She understands this as well as anyone, having lost two brothers.

"That first Christmas ... it just hits you," she said. "Having gone through personal loss, it makes me feel good to see them. I know what they're feeling."

Peterson worked previously at a hospice organization in the Fresno-Visalia area, which has offered such ornament ceremonies for many years. She modeled the tree decorating ceremony here after them, seeing that the need here was just as great.

Johnson-Cook said she grieved tremendously after her husband, William Cook, died in February.

"In the early stages, I'd get in my car and drive around for hours at a time," she said. "I did that because I didn't want to go back to my house."

She's attended one-on-one bereavement sessions every other week since his death, and two months ago began volunteering at Community Hospice.

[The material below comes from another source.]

According to hybrid DFT (HSE06), Ga$_{3}$MgBa (No. 22) has a volume of 23.9 Å³/atom.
DFT results

MACE-MPA-0 (machine-learned potential) gives Fe2AlB2 MAB phase a formation enthalpy of -0.43 eV per atom.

A few a weeks ago, she came to another event there — best described as a primer on what to expect with the holidays approaching — in which family members brought photographs of their loved ones.

"What got to me most were the pictures," Johnson-Cook said. "It was almost like I felt the pain of all those people. And there was a woman singing — she'd written her own song. The words were wrenching my heart. I had felt all the feelings she sang about. There wasn't a dry eye in the house. But that's OK because crying is healing."

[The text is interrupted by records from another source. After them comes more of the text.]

First-principles data

compound & symmetry & case & method & remark & result \\
\hline
Hf-V-Al compound Hf$_{2}$VAl & No. 123 & - & DFT (r2SCAN) & - & crystal density 9.757 g/cm^3; mean NN distance 2.873 Å; cell parameter a 3.373 Å; c-axis lattice parameter 6.507 Å; mean distance between the aluminum site and the 14 closest atoms 3.094 Å \\
NaSc2SbO6 & R3 & - & DFT (PBEsol) & - & crystal density 4.510 g/cm^3; mean NN distance 2.043 Å; cell parameter a 5.388 Å; c-axis lattice parameter 14.53 Å; mean distance between the antimony site and the 6 closest atoms 2.010 Å \\
V-Ru-Co compound V$_{6}$RuCo & No. 200 & -1% uniaxial strain along [001] & DFT (r2SCAN) & - & crystal density 7.531 g/cm^3; mean NN distance 2.386 Å; shortest Co–neighbor distance in the first coordination shell 2.596 Å; longest Co bond length in the first coordination shell 2.622 Å; mean transverse strain ε$_{trans}$ 0.250 % \\
HfTaRu2O8 & C2/m & - & DFT (r2SCAN) & - & crystal density 8.351 g/cm^3; mean NN distance 2.004 Å; cell parameter a 9.307 Å; lattice parameter b 6.340 Å; c-axis lattice parameter 4.648 Å; lattice angle β of the conventional cell 90.20 deg \\
I$_{3}$F & No. 36 & - & HSE06+D3 & - & crystal density 4.250 g/cm^3; mean NN distance 2.395 Å; cell parameter a 8.074 Å; lattice parameter b 9.413 Å; c-axis lattice parameter 8.219 Å; I-site bond distance averaged over the first neighbor shell 2.527 Å \\
Co$_{3}$AlS$_{4}$ (cobalt aluminum sulfide) & No. 121 & - & DFT (r2SCAN) & - & crystal density 3.766 g/cm^3; mean NN distance 2.271 Å; cell parameter a 5.270 Å; c-axis lattice parameter 10.54 Å; mean distance between the cobalt site and the 4 closest atoms 2.289 Å \\
Ti-Cr compound Ti$_{8}$Cr & No. 139 & - & DFT (r2SCAN) & - & crystal density 4.850 g/cm^3; mean NN distance 2.676 Å; cell parameter a 9.762 Å; c-axis lattice parameter 3.125 Å; Ti-site bond distance averaged over the first neighbor shell 2.905 Å \\
Hf-Au-Zn compound HfAuZn$_{4}$ & No. 216 & - & DFT (r2SCAN) & - & crystal density 11.27 g/cm^3; mean NN distance 2.684 Å; cell parameter a 7.215 Å; mean distance between the zinc site and the 6 closest atoms 2.551 Å \\
Ru-Ir-Co compound Ru$_{3}$Ir$_{4}$Co & No. 38 & - & DFT (r2SCAN) & - & crystal density 17.32 g/cm^3; mean NN distance 2.635 Å; cell parameter a 3.784 Å; lattice parameter b 7.578 Å; c-axis lattice parameter 7.561 Å; mean distance between the iridium site and the 12 closest atoms 2.683 Å \\
Li2GaAlO4 & Pmn21 & - & DFT (PBEsol) & - & crystal density 3.506 g/cm^3; mean NN distance 1.831 Å; cell parameter a 6.087 Å; lattice parameter b 5.487 Å; c-axis lattice parameter 4.951 Å; mean distance between the gallium site and the 4 closest atoms 1.860 Å \\
Sc3BN4 & P-6m2 & - & DFT (r2SCAN) & doubtful & crystal density 3.353 g/cm^3; c-axis lattice parameter 8.198 Å \\
In$_{3}$GaP$_{3}$As & No. 8 & - & DFT (r2SCAN) & - & crystal density 4.849 g/cm^3; mean NN distance 2.477 Å; cell parameter a 13.69 Å; lattice parameter b 4.125 Å; c-axis lattice parameter 7.164 Å; lattice angle β of the conventional cell 99.89 deg \\
SbIn$_{3}$S$_{4}$Te$_{2}$ & No. 8 & - & hybrid DFT (HSE06) & - & crystal density 4.258 g/cm^3; mean NN distance 2.535 Å; cell parameter a 13.15 Å; lattice parameter b 7.622 Å; c-axis lattice parameter 8.263 Å; lattice angle β of the conventional cell 126.9 deg \\
Ti$_{3}$S$_{4}$SeTe & No. 156 & - & r2SCAN+D3(BJ) & - & crystal density 4.269 g/cm^3; mean NN distance 2.482 Å; cell parameter a 3.473 Å; c-axis lattice parameter 17.81 Å; mean distance between the titanium site and the 6 closest atoms 2.498 Å \\
Zr$_{4}$AlCN$_{4}$ & No. 44 & - & DFT (PBEsol) & - & crystal density 6.654 g/cm^3; mean NN distance 2.213 Å; cell parameter a 3.182 Å; lattice parameter b 4.546 Å; c-axis lattice parameter 15.87 Å; mean distance between the aluminum site and the 6 closest atoms 2.196 Å \\
Au3SbO6 & Cmmm & - & DFT (r2SCAN) & - & crystal density 9.933 g/cm^3; mean NN distance 2.028 Å; cell parameter a 6.282 Å; lattice parameter b 10.49 Å; c-axis lattice parameter 4.101 Å; mean distance between the antimony site and the 8 closest atoms 2.228 Å \\
TiVO4 & P-421m & - & DFT (PBEsol) & - & crystal density 4.503 g/cm^3; mean NN distance 1.899 Å \\
KAsO$_{3}$ & No. 71 & - & DFT (r2SCAN) & - & crystal density 2.982 g/cm^3; mean NN distance 1.952 Å; cell parameter a 5.895 Å; lattice parameter b 7.227 Å; c-axis lattice parameter 8.470 Å; O-site bond distance averaged over the first neighbor shell 1.729 Å \\
Y-Pd-Zn compound YPd$_{2}$Zn & No. 51 & - & DFT (r2SCAN) & - & crystal density 8.097 g/cm^3; mean NN distance 2.617 Å; cell parameter a 5.444 Å; lattice parameter b 4.345 Å; c-axis lattice parameter 6.366 Å; Pd-site bond distance averaged over the first neighbor shell 2.832 Å \\
CrFe3N4 & Pc & - & DFT (PBEsol) & - & crystal density 6.121 g/cm^3; mean NN distance 1.812 Å; cell parameter a 5.206 Å; lattice parameter b 5.929 Å; c-axis lattice parameter 5.186 Å; lattice angle β of the conventional cell 110.9 deg \\
FeGe$_{6}$Se$_{3}$Te$_{4}$ & No. 160 & - & r2SCAN+rVV10 & - & crystal density 6.151 g/cm^3; mean NN distance 2.781 Å; cell parameter a 4.058 Å; c-axis lattice parameter 70.38 Å; mean distance between the iron site and the 6 closest atoms 2.773 Å \\
Ga$_{2}$Sc$_{2}$Se$_{3}$Te$_{3}$ & No. 10 & - & r2SCAN+D3(BJ) & - & crystal density 5.317 g/cm^3; mean NN distance 2.598 Å; cell parameter a 7.062 Å; lattice parameter b 3.831 Å; c-axis lattice parameter 9.925 Å; lattice angle β of the conventional cell 99.06 deg \\
TaF$_{3}$Br & No. 12 & - & r2SCAN+D3(BJ) & - & crystal density 5.394 g/cm^3; mean NN distance 2.052 Å; cell parameter a 10.93 Å; lattice parameter b 6.275 Å; c-axis lattice parameter 7.833 Å; lattice angle β of the conventional cell 133.2 deg \\
PbSbSe2I & C2/m & - & hybrid DFT (HSE06) & - & crystal density 6.125 g/cm^3; mean NN distance 2.851 Å; cell parameter a 14.51 Å; lattice parameter b 4.194 Å; c-axis lattice parameter 10.95 Å; lattice angle β of the conventional cell 92.66 deg \\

The ornament ceremony offers another stage of that healing, Bonnie Newton said.

"I came to be in a place with lots of people who feel the same as I do," Newton said. "They're all acknowledging someone they loved. I also want to pay tribute to the people who took care of Frank."

The ornaments will remain on the tree throughout the holidays.

"Families will bring others in and say, 'See? There's his ornament,' " Peterson said.

The families can pick their ornaments up after New Year's Day and take them home to hang on their own trees next year and thereafter.

"Then it does feel like their loved one is part of Christmas again," Peterson said.

The program made an impact on Newton, among others.

"I wanted to get in the mood for Christmas," she said. "OK, I can start now. Frank's going to be part of it."